### Provided passage
......

In order to design the OM/SA approach in the EU Community, we have studied the use of these technologies in related recent EU projects, which all aim at the exploitation of various types of political content created by citizens in the Internet, with main emphasis on the social media (in order to develop knowledge models, recommendations, intelligent services, etc.). A review of this OM/SA use approaches is initially provided in this section, and then are described the innovative features of the proposed OM/SA approach for the EU-Community project with respect to these recent related projects.
3.1 Related Projects
+spaces (2010–2012).
+Spaces (“Positive Spaces”) was a research project research aiming at supporting the formulation of effective public policies by assessing the impacts of prospective policies, using political content created in various Facebook and Twitter, alongside virtual spaces (VS), like Open Wonderland. Modern VSs can be viewed as micro-societies, with dynamics resembling those of real world societies, the most evolved ones having virtual economies as well as regulations analogous to real-life legislative frameworks. Moreover, VSs are controlled environments in which all parameters of users’ reactions and interactions can be tracked, so they can be very useful for assessing impacts of various policy options. In this project, information retrieval mechanisms and ON/SA were applied in order to collect data from VS and process them. Structured data from polls and petitions as well as unstructured data from VS blogs and debate logs were incorporated, together with relational information like social networks from user tracing.
E-policy (2011–2014).
The E-Policy (“Engineering the POlicy-making LIfe CYcle”) project aimed at supporting policy makers for ‘engineering’ the policy making life-cycle, integrating both global and individual perspectives. Its objectives included assessment of social impacts through opinion mining on e-participation data from various thematic web sites and Web 2.0 platforms that allowed users to express their opinions on energy related topics through textual messages. In this project opinion mining identified social impacts that should be considered at both global and individual levels. At the global level, opinion mining aggregated individual opinions as trend line in order to conduct policy evaluation. Finally regression analysis was performed, in which text sentiment, estimated as a numeric score in the interval of [−2; 2], with negative (positive) values indicating negative (positive) sentiment, was used as one of many independent variables in impact simulation modules.
Render (2010–2013).
The Render (“Reflecting Knowledge Diversity”) project targeted at leveraging diversity (viewed as a valuable asset and crucial source of innovation and adaptability) in information management, in order to allow for better communication and collaboration. Under this objective, they addressed the problem of sentiment analysis in multiple domains and several languages, such as English, French, German, Italian, and Spanish. They exploited domain knowledge in the form of different sentiment lexicons, as well as the influence of various lexical surface features. Experimental results showed that the improvement resulting from using a two-layer model, sentiment lexicons, surface features and feature scaling is quite important, especially in social media textual datasets. Also, in this project, a tool was developed that performs sentiment classification and visualization of Twitter short texts, which enables the analysis and visualization of diversity in tweets.

......

### Task details
Decide whether each statement agrees with the passage on related EU projects, answering yes or no and quoting the words of the passage that decide it. 1. The E-Policy project estimated text sentiment as a numeric score between −2 and 2. 2. The Render project addressed sentiment analysis in English only. 3. The +Spaces project gives Open Wonderland as an example of a virtual space.

......

Simulation summary

MnPa2S5 [Pbam, no. 55]; r2SCAN; NN Mn–S separation: 2.51 angstrom; NN Pa–S separation: 2.78 angstrom
Na6IrO6(O2) [P-1, no. 2]; r2SCAN; mean Bader charge on sodium atoms: 0.88 e; mean Bader charge on iridium atoms: 2.41 e; mean Bader charge on oxygen atoms: -0.96 e
Na2UMo2O10 [P212121, no. 19]; r2SCAN; NN Mo–O separation: 1.73 angstrom; NN U–O separation: 1.80 angstrom; NN Na–O separation: 2.31 angstrom
Cu3Mn(PO4)4 [Pm, no. 6]; r2SCAN+U; average atomic basin volume of copper from Bader analysis: 8.3 Å3; average atomic basin volume of manganese from Bader analysis: 7.1 Å3; average atomic basin volume of phosphorus from Bader analysis: 2.8 Å3; average atomic basin volume of oxygen from Bader analysis: 13.4 Å3
bismuth iron oxide (BiFeO3) [R-3, no. 148]; r2SCAN+U shifted to the HSE06 gap; n(0): 2.18; clamped-ion dielectric permittivity ε(∞): 4.77; refractive index at 589 nm: 2.29; optical anisotropy Δn in the long-wavelength limit: 0.132; birefringence (λ = 589 nm): 0.153; Abbe number: 14 [experiment: BiFeO3 (R3c): refractive index 3.22 (at 600 nm, 298 K, polycrystalline film, graded-index model, spectroscopic ellipsometry); BiFeO3 (R3c): size of the birefringence 0.34 (at 550 nm, optically negative, 297 K, retardation measured on an oblique cut)]
EuLuSe2 [R-3m, no. 166]; r2SCAN; total magnetic moment per atom: 0.0 μB per atom
CsBa2Cr2F11 [I4/mmm, no. 139]; r2SCAN+U; ab-plane effective electron mass: 8.8 mₑ; electron effective mass along the c axis: 3.1 mₑ
Fe2Ru4GaAl [P4/mmm, no. 123]; r2SCAN; elastic shear modulus: 125 GPa; Young's modulus E: 318 GPa; Poisson ratio: 0.27; crystallographic density Dx: 9.68 g/cc; modulus of hydrostatic compression: 234 GPa; universal elastic anisotropy index: 0.36
Pd2ZnAl [P4/mmm, no. 123]; r2SCAN; ε1 at 633 nm: -9.2; imaginary part of the dielectric constant at a wavelength of 633 nm: 3.6
Sb3SeBr4Cl3 [P3m1, no. 156]; r2SCAN+rVV10; average atomic basin volume of antimony from Bader analysis: 20.4 Å3; average atomic basin volume of selenium from Bader analysis: 33.8 Å3; average atomic basin volume of bromine from Bader analysis: 36.7 Å3; average atomic basin volume of chlorine from Bader analysis: 32.7 Å3
Sc(HPO4)(H2PO4)·H2O [P21/c, no. 14]; r2SCAN; Sc-site Vzz: -2.22 ×10²¹ V/m²; electric field gradient asymmetry η at the scandium nucleus: 0.62; abs(CQ) for Sc: 11.8 MHz; highest NQR transition frequency for Sc: 2.43 MHz
Ca2MgZn3In4 [P-4m2, no. 115]; r2SCAN; D(EF): 0.38 per eV per atom
Mg5AuZn4 [P4/mmm, no. 123]; r2SCAN; Au 5d electron count per atom (filled states): 9.8; barycentre of the filled part of the Au 5d band referenced to the Fermi energy: -5.30 eV; Zn 3d electron count per atom (filled states): 10; barycentre of the filled part of the Zn 3d band referenced to the Fermi energy: -7.70 eV
RbEuSiS4 [P212121, no. 19]; r2SCAN+rVV10; total magnetic moment per atom: 0.9 μB per atom
DyIr3B2 [P6/mmm, no. 191]; r2SCAN; 450 nm reflectance: 46 %; 550 nm reflectance: 58 %; 633 nm reflectance: 54 %; 650 nm reflectance: 53 %
Sr2Au6Ga3 [R-3c, no. 167]; r2SCAN; Au 5d electron count per atom (filled states): 9.7; barycentre of the filled part of the Au 5d band referenced to the Fermi energy: -4.86 eV; Ga 4s electron count per atom (filled states): 1.3; barycentre of the filled part of the Ga 4s band referenced to the Fermi energy: -6.95 eV; Ga 4p electron count per atom (filled states): 2.6; barycentre of the filled part of the Ga 4p band referenced to the Fermi energy: -3.67 eV
Y2PdSi2 [C2/m, no. 12]; r2SCAN; distance between nearest silicon atoms: 2.47 angstrom; NN Pd–Si separation: 2.49 angstrom; NN Y–Si separation: 2.95 angstrom
NaCl-type praseodymium(II) oxide; r2SCAN (remark: metallic, and in good metals electrons carry most of the heat); K/μ: 1.97; compressional wave velocity: 5.52 km s⁻¹; transverse elastic wave velocity vt: 3.04 km s⁻¹; average sound speed v_avg: 3.38 km s⁻¹; Debye characteristic temperature: 396 K; κL,min: 1.0 W/mK
Y3ScC2S2 [P3m1, no. 156]; r2SCAN; energy separation between the two highest valence bands: 0.00 eV
BiZnCoO5 [P21/c]; r2SCAN+U; E(VB) − E(VB−1) in the spin channel of the valence-band maximum: 0.00 eV
Cs3CeBi2Se6 [C2/m, no. 12]; r2SCAN+rVV10; E(VB) − E(VB−1) in the spin channel of the valence-band maximum: 1.38 eV; absolute energy difference between the majority- and minority-spin VBMs: 1.39 eV
CrNbO4 [C2/m]; r2SCAN+U; Cr 3d electron count per atom (filled states): 4.0; normalized first moment of the occupied Cr 3d projected density of states about the VBM: -2.22 eV; Nb 4d electron count per atom (filled states): 2.6; normalized first moment of the occupied Nb 4d projected density of states about the VBM: -4.17 eV; O 2p electron count per atom (filled states): 4.9; normalized first moment of the occupied O 2p projected density of states about the VBM: -3.26 eV
MgPdAg [P63/mmc]; r2SCAN; D(EF): 0.31 per eV per atom
Y3Au4Al4 [Immm]; r2SCAN; imaginary part of the interband dielectric function at 0.5 eV: 77; imaginary part of the interband dielectric function at 0.75 eV: 49; imaginary part of the interband dielectric function at 1 eV: 27; imaginary part of the interband dielectric function at 1.25 eV: 19; imaginary part of the interband dielectric function at 1.5 eV: 16; imaginary part of the interband dielectric function at 2 eV: 9.6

......

### Answer for the task
1. Yes: "text sentiment, estimated as a numeric score in the interval of [−2; 2]"
2. No: "they addressed the problem of sentiment analysis in multiple domains and several languages, such as English, French, German, Italian, and Spanish"
3. Yes: "alongside virtual spaces (VS), like Open Wonderland"